What you have to do
Do these statements agree with the report on the Regina police case below? 1. The police chief says the vehicle never left Regina. 2. Police say the GPS in their cruisers can be switched off. 3. The woman came into the police building without shoes or a jacket. For each, answer yes or no and quote the words that decide it.

Dustyhorn maintains the two male police officers took her outside of city limits near to the Regina Correctional Centre on Highway 46. At some point they turned around and she alleges only when they were back within the city did the heating and equipment come back on.

“She kept saying she didn’t want to die”, says Dustyhorn. “She goes please, take me back, take me back, I don’t wanna die”. Dustyhorn adds she was fearful for her life.

“She felt isolated and afraid. She says please don’t leave me out here”.

But in a scrum with reporters Regina Police Chief Troy Hagen tells a different version. He has now had a chance to look at all the IT involved.

“I can tell you with a 100 per cent degree of confidence that the vehicle did not leave the city of Regina”, he maintains.
 
In a release on Monday, police confirmed no device inside police cruisers, including the GPS can be turned off. 
 
But Hagen did add the jail is not the first option. Officers will often drive a drunk person around to sober up and learn a safe address they can be taken. And he contends in this case the GPS is consistent with that. 
 
“I am not going to say exactly where the GPS was”, he says. “It was in residential areas and she was not taken out of town”.

The police said on Monday that a video recorded in the detention area shows the woman came into the police building with no shoes or jacket. Once she sobered up, she was released and given everything she had on her when she came in.

Dustyhorn says both she and her daughter are suffering anxiety and panic attacks and her daughter has been unable to return to her apartment on Avonhurst Drive where all of this began.
 
The case is now in the hands of the Public Complaints Commission. The Regina Police Service has the officers’ reports and radio communication as well as the GPS data from their vehicle. It also has audio and video recordings from the detention area. All that documentation is being handed over to the Public Complaints Commission.

Recorded information

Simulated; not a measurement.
{"material": "amorphous Ta₈₈Zr₁₂ oxide", "family": "optical oxide films and glasses", "design": {"base": "Ta", "second": "Zr", "second_percent": 12, "third": null, "third_percent": 0, "fourth": null, "fourth_percent": 0}, "nominal_atomic_percent": {"O": 70.93, "Ta": 25.58, "Zr": 3.49}, "method": "One cell of this glass, which learned potentials quenched from the melt and DFT then relaxed. One cell's values scatter about the glass's. Springs kept the hot anions from pairing. So fast a quench leaves more disorder than a real glass has, and the composition may really crystallise or unmix. VASP then calculated the cells in r²SCAN+rVV10 at one k-point, without spin. A cell counts as relaxed if no force is over 0.15 eV/Å. A learned potential proposes how the ions follow a strain or a field, and directions in which it slides are pinned. That can leave one cell's modulus a fifth too high. The moduli are Voigt's averages, an upper bound. Neighbours are counted within 1.32 times the cation's usual distance to its three nearest anions, and their means are over the cations. The mean bond length averages each kind of bond's median. The formation energy is from the elements' crystals and molecules, whose runs had their own cutoff and k-meshes, with no correction. The electrons' responses are plain r²SCAN's. The spectrum is of independent electrons on a finer mesh, with the empty bands raised by HSE06's shift. Tauc's line is fitted where α is 30,000 to 200,000 per cm, and no gap is given where it ends well below the cells' lowest transitions. The index is at 633 nm, from ε∞ in a finite field, with that spectrum's dispersion.", "check_against_measurements": {"summary": "Against measurements on dense films and bulk glasses of oxides and oxynitrides, this method's mean error, and its root-mean-square error in a change, were: density 1% low and 5% (45 cases); Young's modulus 18% low and 21% (29 cases); index 1% high and 3% (34 cases); dielectric constant κ 3% low and 37% (76 cases); Tauc gap 13% low and 23% (31 cases, and 1 with no value). Over amorphous materials of all sorts, they were 1% high and 2% for 50 bond lengths, and 1% high and 13% for 53 coordination numbers. No formation energy or thermal conductivity was compared.", "properties": {"density": {"bar": "met", "least_change_taken_as_resolved": "12%"}, "Young's modulus": {"bar": "missed, with an error in a change of 21% (23% among films), against a bar of 11% and 64% for predicting no change", "least_change_taken_as_resolved": "26%"}, "refractive index": {"bar": "missed, with an error in a change of 4.1% among films, against a bar of 3.5% and 19% for predicting no change", "least_change_taken_as_resolved": "7%"}, "dielectric constant κ": {"bar": "missed, with an error in a change of 37% (45% among films), against a bar of 15% and 90% for predicting no change", "least_change_taken_as_resolved": "57%"}, "Tauc gap": {"bar": "missed, with an error in a change of 23%, against a bar of 9% and 39% for predicting no change", "least_change_taken_as_resolved": "26%"}, "mean bond length": {"bar": "missed, with an error in a change of 2.7% among films, against a bar of 2% and 22% for predicting no change", "least_change_taken_as_resolved": "4%"}, "mean coordination number": {"bar": "missed, with an error in a change of 13% (15% among films), against a bar of 10% and 69% for predicting no change", "least_change_taken_as_resolved": "17%"}}}, "atoms_in_the_cell": {"O": 73, "Ta": 26, "Zr": 4}, "density_g_per_cm3": 7.27, "youngs_modulus_gpa": 80.36, "mean_coordination": 5.5, "mean_bond_length_angstrom": 1.967, "formation_energy_ev_per_atom": -3.097, "static_dielectric_constant": 19.466, "refractive_index": 2.113, "tauc_gap_ev": 4.736, "bulk_modulus_gpa": 54.41, "shear_modulus_gpa": 32.045, "electronic_dielectric_constant": 4.283, "hse06_gap_between_levels_at_gamma_ev": 4.497, "failures": [], "structure_from_the_learned_potential": {"cubic_cell_side_angstrom": 11.351, "positions_angstrom": {"O": [[5.701, 1.263, 10.699], [11.297, 8.734, 7.571], [7.225, 5.309, 6.052], [5.685, 3.102, 3.007], [4.158, 2.297, 0.988], [9.544, 7.23, 1.314], [2.841, 3.269, 7.546], [0.552, 2.353, 1.677], [8.322, 9.352, 0.542], [5.913, 7.91, 10.967], [4.257, 1.656, 5.694], [3.005, 3.326, 3.667], [5.066, 0.286, 8.326], [11.006, 0.15, 6.63], [3.593, 7.139, 0.342], [3.715, 3.902, 9.965], [7.984, 7.617, 9.728], [10.843, 0.101, 0.465], [6.784, 0.746, 5.13], [2.476, 4.483, 1.208], [4.136, 10.522, 10.784], [1.288, 4.192, 5.552], [7.986, 4.733, 2.625], [2.768, 1.131, 9.635], [8.624, 4.878, 8.821], [0.224, 5.233, 2.713], [2.073, 6.666, 4.549], [4.38, 5.77, 2.854], [10.122, 4.095, 0.285], [7.772, 3.199, 4.604], [7.892, 5.509, 11.287], [0.715, 0.024, 3.449], [1.188, 3.89, 10.477], [5.707, 9.76, 1.421], [5.625, 9.851, 5.739], [6.626, 3.538, 9.541], [1.652, 1.652, 5.464], [9.442, 2.386, 9.517], [6.898, 9.911, 9.217], [10.828, 7.36, 3.934], [2.804, 10.918, 1.7], [0.779, 6.256, 0.519], [6.588, 7.219, 1.861], [0.871, 8.742, 2.095], [6.378, 3.058, 7.075], [5.189, 4.637, 0.686], [5.306, 7.424, 5.064], [7.19, 9.591, 3.735], [7.411, 3.002, 0.436], [10.632, 8.746, 10.496], [11.196, 6.577, 6.3], [9.447, 2.378, 6.58], [3.646, 8.529, 2.8], [7.857, 7.069, 4.315], [7.001, 8.011, 7.198], [9.427, 10.74, 2.549], [4.481, 8.946, 8.615], [8.166, 0.288, 10.666], [2.43, 10.911, 7.318], [7.942, 0.871, 7.847], [9.517, 1.987, 2.816], [10.152, 11.014, 9.048], [9.958, 4.825, 4.803], [4.867, 0.247, 3.14], [5.589, 6.242, 8.711], [9.011, 8.947, 5.699], [1.856, 9.665, 9.576], [4.045, 4.81, 5.607], [1.617, 6.776, 9.398], [0.784, 9.443, 5.03], [0.468, 2.139, 8.372], [3.001, 10.613, 4.665], [6.982, 0.699, 1.867]], "Ta": [[9.651, 10.494, 10.758], [8.192, 5.209, 4.421], [11.23, 7.128, 1.983], [3.922, 6.314, 4.564], [10.745, 8.352, 5.721], [10.805, 0.764, 2.296], [7.63, 10.332, 2.122], [0.517, 4.072, 1.029], [6.992, 8.46, 5.353], [2.225, 9.838, 3.011], [2.949, 3.05, 5.612], [4.943, 0.057, 4.922], [1.336, 11.212, 5.87], [6.185, 8.046, 8.934], [2.092, 2.734, 9.16], [7.81, 7.294, 0.225], [10.134, 1.352, 8.019], [8.597, 3.853, 10.436], [5.304, 3.218, 10.853], [0.641, 8.373, 9.257], [7.581, 2.091, 6.128], [6.76, 0.351, 9.244], [0.373, 5.554, 4.791], [4.165, 3.829, 2.274], [3.578, 10.595, 9.012], [4.971, 7.967, 1.386]], "Zr": [[6.855, 4.911, 7.917], [7.63, 2.755, 2.451], [2.626, 5.693, 10.839], [4.718, 0.263, 1.043]]}}, "structure_relaxed_by_dft": {"cubic_cell_side_angstrom": 11.252, "positions_angstrom": {"O": [[5.72, 1.367, 10.352], [0.086, 8.647, 7.647], [6.659, 5.165, 5.645], [5.711, 3.237, 2.975], [4.331, 2.286, 0.969], [9.553, 7.05, 1.371], [2.701, 3.066, 7.453], [0.591, 2.295, 1.415], [8.415, 9.302, 1.166], [6.015, 7.875, 10.802], [4.208, 1.64, 5.56], [2.972, 3.254, 3.569], [4.928, 0.278, 7.972], [10.84, 0.078, 6.589], [3.606, 7.247, 0.331], [3.704, 3.752, 9.775], [8.509, 8.295, 10.124], [10.412, 11.116, 0.609], [6.756, 0.702, 5.012], [2.454, 4.363, 1.18], [4.7, 10.412, 10.387], [1.192, 4.11, 5.479], [7.934, 4.822, 2.494], [2.799, 1.063, 9.728], [8.504, 4.93, 8.42], [0.174, 5.144, 2.713], [1.976, 6.598, 4.508], [4.34, 5.753, 2.854], [10.018, 4.182, 0.071], [7.831, 3.111, 4.458], [7.855, 5.706, 10.868], [0.892, 0.001, 3.2], [1.217, 3.959, 10.305], [5.768, 9.683, 1.459], [5.646, 9.777, 5.949], [6.53, 3.799, 9.315], [1.55, 1.608, 5.292], [9.174, 2.343, 9.401], [6.7, 9.546, 8.567], [10.706, 7.325, 3.972], [3.024, 10.708, 1.383], [0.898, 6.191, 0.579], [6.556, 7.121, 1.885], [1.05, 8.661, 2.157], [6.432, 3.075, 6.956], [4.9, 4.776, 0.517], [5.164, 7.422, 5.186], [7.009, 9.43, 3.902], [7.275, 3.202, 0.295], [10.936, 8.596, 10.687], [11.09, 6.512, 6.355], [9.418, 2.306, 6.561], [3.742, 8.442, 2.905], [7.807, 7.087, 4.408], [6.798, 7.346, 7.345], [9.302, 10.99, 3.099], [4.079, 8.761, 8.353], [7.788, 11.022, 10.482], [2.331, 10.889, 7.296], [7.838, 0.728, 7.723], [9.52, 2.21, 2.46], [9.998, 10.791, 9.059], [9.718, 4.857, 4.905], [4.83, 0.158, 3.117], [5.162, 6.083, 8.766], [8.827, 8.822, 6.031], [1.984, 9.664, 9.711], [3.868, 4.78, 5.604], [1.871, 6.692, 9.379], [0.653, 9.382, 5.039], [0.407, 1.93, 8.524], [2.981, 10.463, 4.676], [6.918, 0.8, 1.79]], "Ta": [[9.372, 9.956, 10.619], [7.987, 5.208, 4.316], [0.007, 7.071, 2.031], [3.829, 6.31, 4.558], [10.613, 8.283, 5.86], [10.731, 0.799, 2.17], [7.633, 10.397, 2.481], [0.46, 4.092, 0.918], [6.895, 8.343, 5.592], [2.356, 9.882, 2.865], [2.855, 3.017, 5.501], [4.927, 0.015, 4.922], [1.279, 11.09, 5.795], [5.641, 7.93, 8.893], [2.062, 2.655, 9.13], [7.862, 7.325, 0.4], [9.992, 1.193, 8.01], [8.483, 3.967, 10.079], [5.36, 3.245, 10.67], [0.874, 8.266, 9.318], [7.593, 2.061, 6.018], [6.58, 0.087, 8.997], [0.252, 5.506, 4.788], [4.145, 3.837, 2.223], [3.494, 10.62, 8.908], [4.954, 7.95, 1.451]], "Zr": [[6.632, 5.094, 7.638], [7.616, 2.823, 2.302], [2.896, 5.56, 10.787], [4.924, 0.267, 0.906]]}}, "run_times": ["melt and quench on the learned potential PET-MAD-S 1.6 (with VASP's single points, to correct its pressure), 6 runs (100 to 103 atoms): 4,658 to 5,398 s each on 4 vCPUs (AMD EPYC, Intel Xeon).", "r²SCAN+rVV10 relaxation in VASP, 6 runs (100 to 103 atoms): 427 to 4,885 s each on 16 vCPUs (AMD EPYC, Intel Xeon).", "r²SCAN response to a field in VASP, 4 runs (100 to 103 atoms): 1,276 to 4,149 s each on 16 vCPUs (AMD EPYC, Intel Xeon).", "r²SCAN+rVV10 force constants in VASP, 4 runs (100 to 103 atoms): 489 to 752 s each on 16 vCPUs (AMD EPYC).", "r²SCAN+rVV10 elastic constants in VASP, 6 runs (100 to 103 atoms): 877 to 1,631 s each on 16 vCPUs (AMD EPYC, Intel Xeon).", "HSE06 levels in VASP, 4 runs (100 to 103 atoms): 223 to 385 s each on 16 vCPUs (AMD EPYC, Intel Xeon).", "r²SCAN optical spectrum in VASP, 4 runs (100 to 103 atoms): 526 to 1,095 s each on 16 vCPUs (AMD EPYC, Intel Xeon).", "r²SCAN response to a field in VASP (again, by damped steps, as the Born charges had missed their sum rule) (103 atoms): 3,042 s on 16 vCPUs (AMD EPYC)."]}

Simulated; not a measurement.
{"film": "amorphous In–Ga–Zn oxide (In:Ga:Zn = 3:2:1)", "defect": "two H in an oxygen vacancy", "series": "Pairs of H in oxygen vacancies in amorphous In–Ga–Zn oxide (In:Ga:Zn = 3:2:1), from site to site", "method": "Plane-wave PAW DFT in our DFT code, at the one k-point (¼, ¼, ¼) and at the film's own fixed lattice. r²SCAN found the structures, with the middle of a smooth cutoff at 330 eV in the searches and then at 540 eV. HSE06, DD-PBE0 and HISS are single points at those structures, at 510 eV. DD-PBE0 has 1/ε∞ = 0.267 of exact exchange, by the film's calculated ε∞, and HISS is a double range-separated hybrid. An even number of electrons was relaxed without spin, and then tested for a lower magnetic state in r²SCAN, but in the hybrids only at saddles with a narrow gap. \"HSE06, relaxed\" is no single point, but has each structure converged again in HSE06. At each charge DFT relaxed starting structures about the site, and for a full shell that stayed there a learned potential proposed more. The lowest form at the site was taken, which needn't be the lowest in the cell. Where hops were searched, it then settled, step by step, into any lower minimum that it reaches, with its electrons kept, over less than 0.2 eV or before any hop, and values are for the settled form unless they say otherwise. At charge 0 only forms with both H on metals were searched, and others may lie lower. At +2, which was searched less widely, the pair is H₂, or one H on metal with a hydroxyl near it. A formation energy has the Fermi level at the conduction edge, counts O from ½O₂ and H from ½H₂ at rest, and has Kumagai and Oba's correction for a charge's images. A level (q/q′) is the Fermi level at which those charges tie. Levels are counted from the same method's conduction edge in the perfect cell, with its atoms at rest, so a negative one is in the gap and a positive one in the band. That edge is at Γ, from a 2×2×2 mesh. Electrons that spread over more than a quarter of the atoms are the band's, and give no value. Atoms' shares and charges, lengths and harmonic wavenumbers are r²SCAN's. A free energy adds the ideal gas and three modes for each atom that comes or goes, and no other change in the film's vibrations or edges. To see whether the glass itself had relaxed, each full shell's form was undone, with any missing O put back in the best of up to 25 holes. A form one hop away wasn't, and may include such a gain. It's the end of one of the lowest few hops, and others may end lower. In, Ga and Zn count as bonded to O within 2.65, 2.35 and 2.5 Å, and to H within 2.45, 2.2 and 2.25. A bond to O is broken or made if it passes that by 0.15 Å on both sides. Coordinates are in Å from the O, the vacant site, the H or the middle of two H.", "film's_making": "The film is modelled by 8 cubic, periodic and stoichiometric cells of 174 atoms, with no surface and no hydrogen of their own. A learned potential cooled each from a melt, at 10 K/ps from 1,900 to 700 K, at no pressure. r²SCAN relaxed the cells to zero pressure, though a cube keeps a shear stress of about 1 GPa, and aged them: it put a vacancy (neutral, and +2) or a proton at each O, or a hydride beside each metal atom, relaxed, undid that and relaxed again, and kept any form that was over 0.04 eV lower with no O–O or metal–metal bond. A wider search can still find lower ones. A sputtered or ALD film isn't made so, and its structure may differ.", "known_errors": "At 34 sites r²SCAN's search was repeated with twice the effort and another seed. Of their 60 forms, 49 kept their energy within 0.05 eV. Seven came out lower, by up to 0.4 eV (about 30% of r²SCAN's gap), and four higher, by up to 0.75. Where a search of the whole cell converged a vacancy, H⁺ or H⁻ at the same site, that was over 0.05 eV lower in 45 of about 520 comparisons, and by up to 0.9. Forms in five compositions were relaxed again in cells eight times as large, in r²SCAN at the lower cutoff and with no new search. Some bare vacancies then gave their electrons to the band, and fell by 0.4 to 1.5 eV (30% of r²SCAN's gap or more), so the small cell can hold forms that a film wouldn't. They were all three neutral ones whose filled level lay within 0.3 eV of the conduction edge, three of 13 from there to 0.7, and seven of eight at +1 within 0.6, but none of 14 deeper forms. With electrons kept at the defect, 39 levels moved by 0.05 eV (root mean square; 4% of that gap), and 81 formation energies by 0.06, but 20 others, in which more than five atoms move over 0.5 Å, by 0.18 (15%). At the same structures, 16 r²SCAN levels differed in VASP by 0.04 eV, and 40 formation energies by 0.07 (root mean squares; 3 and 5% of the gap). From each method's conduction edge, 29 levels lay on average 0.57 eV higher in r²SCAN than in the RPA with G₀W₀'s edge, and 0.40 higher in HSE06 (19 and 14% of G₀W₀'s gap). DD-PBE0's and HISS's differed from the RPA's by 2 and 5% of it (root mean squares), though their gaps are 17% wider.", "lab_check": "We found no measured thermodynamic level or formation energy of this defect in an amorphous film, so those and their trends with composition are unchecked. HSE06's gap of amorphous InGaZnO₄ is 21% under measured ones, and DD-PBE0's and HISS's are 8 to 9% over.", "cell": {"atoms": "In36 Ga24 Zn12 O102", "side_Å": 13.08, "film's_density_g/cm³": 6.15}, "site": "cell 2, site 82 (In2Zn), an O that was chosen at random, apart from its cell's others", "that_O_in_the_perfect_film": {"its_metals_(and_how_many_O_each_has)": "Zn at 2.01 Å (5 O), In at 2.04 Å (5 O), In at 2.10 Å (5 O)", "Bader_charge_e": -1.25, "electron's_potential_energy_over_the_mean_at_O_eV": 0.44, "atoms_within_3.5_Å_xyz": "O 0.00 0.00 0.00; Zn 0.12 2.00 0.19; In -0.64 -0.95 -1.69; In -0.75 -1.31 1.47; Ga 2.49 -0.29 -1.18; O -0.66 -2.69 -0.27; O 2.40 1.34 -0.48; O 1.21 -0.40 -2.57; O -1.02 0.30 2.75; O -1.76 2.37 0.64; O 2.74 -1.89 -0.32; O -2.54 -0.14 -2.23; Ga -2.22 1.55 2.19"}, "cell's_gap_eV": {"r²SCAN": 1.1, "HSE06": 2.18, "DD-PBE0": 3.04, "HISS": 3.07, "HSE06, relaxed": 2.29}, "calculated_static_permittivity_in_the_correction": 14.0, "charges": [{"charge": "+2", "starting_structures": "31, of which 2 went to another place or bonding", "hydrogen_is": "one H on metal and a hydroxyl", "hydrogen": [{"nearest_O_Å": 2.525, "its_metals": "In at 1.79 Å (4 O), Zn at 1.92 Å (4 O)", "other_H_Å": 3.411, "Bader_charge_e": -0.39}, {"nearest_O_Å": 0.967, "next_O_Å": 2.72, "between_those_O_Å": 3.68, "nearest_O's_metals": "Ga at 1.91 Å (5 O), In at 2.24 Å (6 O)", "other_H_Å": 3.411, "Bader_charge_e": 0.59}], "from_the_chosen_site_Å": 1.18, "film's_change": {"furthest_move": "In by 0.69 Å", "move_over_0.5_Å": "2 In", "bonds_broken": "1 In–O", "bonds_made": "2 In–O"}, "atoms_within_3.5_Å_xyz": "H -1.07 0.36 -1.28; H 1.07 -0.36 1.28; O -1.61 -0.07 1.59; Zn -0.58 2.13 -0.74; O 2.02 -0.43 1.12; O 1.56 1.16 -1.36; In -1.79 -1.94 0.73; Ga 1.86 -0.43 -2.14; O 0.82 2.74 0.53; O -1.17 -2.50 -1.13; In -1.41 -0.87 -2.54; O 2.10 -2.02 -1.21; In 2.77 1.52 0.32; O -2.45 2.22 -0.27; Ga -2.86 1.26 1.22", "H's_wavenumbers_cm⁻¹": [3731, 1594, 876, 614, 575, 492], "formation_energy_eV": {"r²SCAN": 1.44, "HSE06": 1.65, "DD-PBE0": 2.41, "HISS": 2.63, "HSE06, relaxed": 1.7}, "of_which_the_images'_correction_in_r²SCAN_eV": 0.4, "to_add_for_a_free_energy_eV": {"for its O, against 0.2 bar of O₂": {"100 °C": -0.38, "250 °C": -0.53, "400 °C": -0.67}, "for its H, against 0.05 bar of H₂": {"100 °C": 0.71, "250 °C": 0.95, "400 °C": 1.18}, "note": "Those two gases can't be in equilibrium together. In H₂, water sets a far lower potential for O, which wasn't calculated."}}, {"charge": "+1", "starting_structures": "2, of which 2 gave electrons to the conduction band", "no_form": "r²SCAN found none here, and the hybrids weren't tried."}, {"charge": "0", "starting_structures": "39", "hydrogen_is": "two H on metals", "hydrogen": [{"nearest_O_Å": 2.467, "its_metals": "In at 1.73 Å (4 O), In at 2.40 Å (6 O)", "other_H_Å": 2.682, "Bader_charge_e": -0.37}, {"nearest_O_Å": 2.553, "its_metals": "In at 1.78 Å (4 O), Zn at 2.03 Å (4 O)", "other_H_Å": 2.682, "Bader_charge_e": -0.39}], "from_the_chosen_site_Å": 0.65, "film's_change": {"furthest_move": "O by 0.53 Å", "move_over_0.5_Å": "1 O", "bonds_made": "1 In–O"}, "atoms_within_3.5_Å_xyz": "H 0.67 -0.90 0.74; H -0.67 0.90 -0.74; In -0.96 -1.12 1.27; In -0.94 -0.34 -1.99; O -1.00 -2.20 -0.82; O -1.25 0.68 2.28; Zn -0.08 2.76 -0.18; O 2.00 1.81 -0.79; Ga 2.35 0.22 -1.56; O 0.99 0.08 -2.87; O 2.61 -1.39 -0.71; In 1.05 -2.90 -0.53; O 2.94 0.24 1.74; O -1.94 2.87 0.28", "H's_wavenumbers_cm⁻¹": [1767, 1576, 711, 666, 604, 489], "formation_energy_eV": {"r²SCAN": 3.44, "HSE06": 3.37, "DD-PBE0": 3.38, "HISS": 3.63, "HSE06, relaxed": 3.37}, "a_lower_form_one_hop_away": {"hop": "from two H on metals to one H on metal and a hydroxyl", "barrier_in_r²SCAN_eV": 0.61, "formation_energy_eV": {"r²SCAN": 2.79, "HSE06": 2.68, "DD-PBE0": 2.72, "HISS": 3.14, "HSE06, relaxed": 2.69}}, "to_add_for_a_free_energy_eV": {"for its O, against 0.2 bar of O₂": {"100 °C": -0.38, "250 °C": -0.53, "400 °C": -0.67}, "for its H, against 0.05 bar of H₂": {"100 °C": 0.59, "250 °C": 0.82, "400 °C": 1.05}, "note": "Those two gases can't be in equilibrium together. In H₂, water sets a far lower potential for O, which wasn't calculated."}}], "level_(+2/0)_from_the_conduction_edge_eV": {"r²SCAN": 1.0, "HSE06": 0.86, "DD-PBE0": 0.48, "HISS": 0.5, "HSE06, relaxed": 0.84}, "that_level_with_the_lower_forms_one_hop_away_eV": {"r²SCAN": 0.67, "HSE06": 0.52, "DD-PBE0": 0.16, "HISS": 0.25, "HSE06, relaxed": 0.5}, "stable_charge_at_the_conduction_edge,_before_any_hop": {"r²SCAN": "+2", "HSE06": "+2", "DD-PBE0": "+2", "HISS": "+2", "HSE06, relaxed": "+2"}, "those_methods_agree_on_it": true, "formation_energy_of_this_site's_vacancy_with_no_H,_before_any_settling_elsewhere,_by_charge_eV": {"+2": {"r²SCAN": 2.37, "HSE06": 2.5, "DD-PBE0": 3.25, "HISS": 3.44, "HSE06, relaxed": 2.57}, "0": {"r²SCAN": 2.8, "HSE06": 2.6, "DD-PBE0": 2.64, "HISS": 2.99, "HSE06, relaxed": 2.59}}, "energy_of_filling_it_from_H₂,_for_each_H,_with_electrons_at_the_conduction_edge_eV": {"from charge 0 to 0": {"r²SCAN": 0.32, "HSE06": 0.38, "DD-PBE0": 0.37, "HISS": 0.32, "HSE06, relaxed": 0.39}, "from charge +2 to 0": {"r²SCAN": 0.53, "HSE06": 0.43, "DD-PBE0": 0.06, "HISS": 0.09, "HSE06, relaxed": 0.4}}, "note_on_the_runs": "A run of rough relaxations has up to four, with the time of all and the steps of the longest.", "run_times": ["rough r²SCAN relaxations of a search, in our DFT code, 23 runs (174 to 175 atoms): 60 to 843 s each on 8 vCPUs (AMD EPYC, Intel Xeon).", "relaxations with a learned potential, and not DFT, 2 runs (175 atoms): 7 s each on one shared H100.", "r²SCAN relaxation and single point, in our DFT code, 3 runs (174 to 175 atoms): 163 to 277 s each on 8 vCPUs (AMD EPYC).", "single points in HSE06, DD-PBE0, HISS, with the search for lower states, in our DFT code, 3 runs (174 to 175 atoms): 38 to 42 s each on one H200.", "HSE06 relaxation and single point, in our DFT code, 3 runs (174 to 175 atoms): 20 to 24 s each on one H200.", "r²SCAN force constants by finite differences, in our DFT code, 3 runs (174 to 175 atoms): 191 to 657 s each on 8 vCPUs (AMD EPYC).", "the molecule O₂ in each method, in our DFT code (2 atoms): 291 s on 8 vCPUs (AMD EPYC).", "the molecule H₂ in each method, in our DFT code (2 atoms): 179 s on 8 vCPUs (AMD EPYC).", "single points in r²SCAN, HSE06, DD-PBE0, HISS, with the search for lower states, in our DFT code (174 atoms): 122 s on one H200.", "single points in HSE06, with the search for lower states, in our DFT code (174 atoms): 36 s on one H200."]}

Response to the exercise
1. Yes: "I can tell you with a 100 per cent degree of confidence that the vehicle did not leave the city of Regina"
2. No: "no device inside police cruisers, including the GPS can be turned off"
3. Yes: "the woman came into the police building with no shoes or jacket"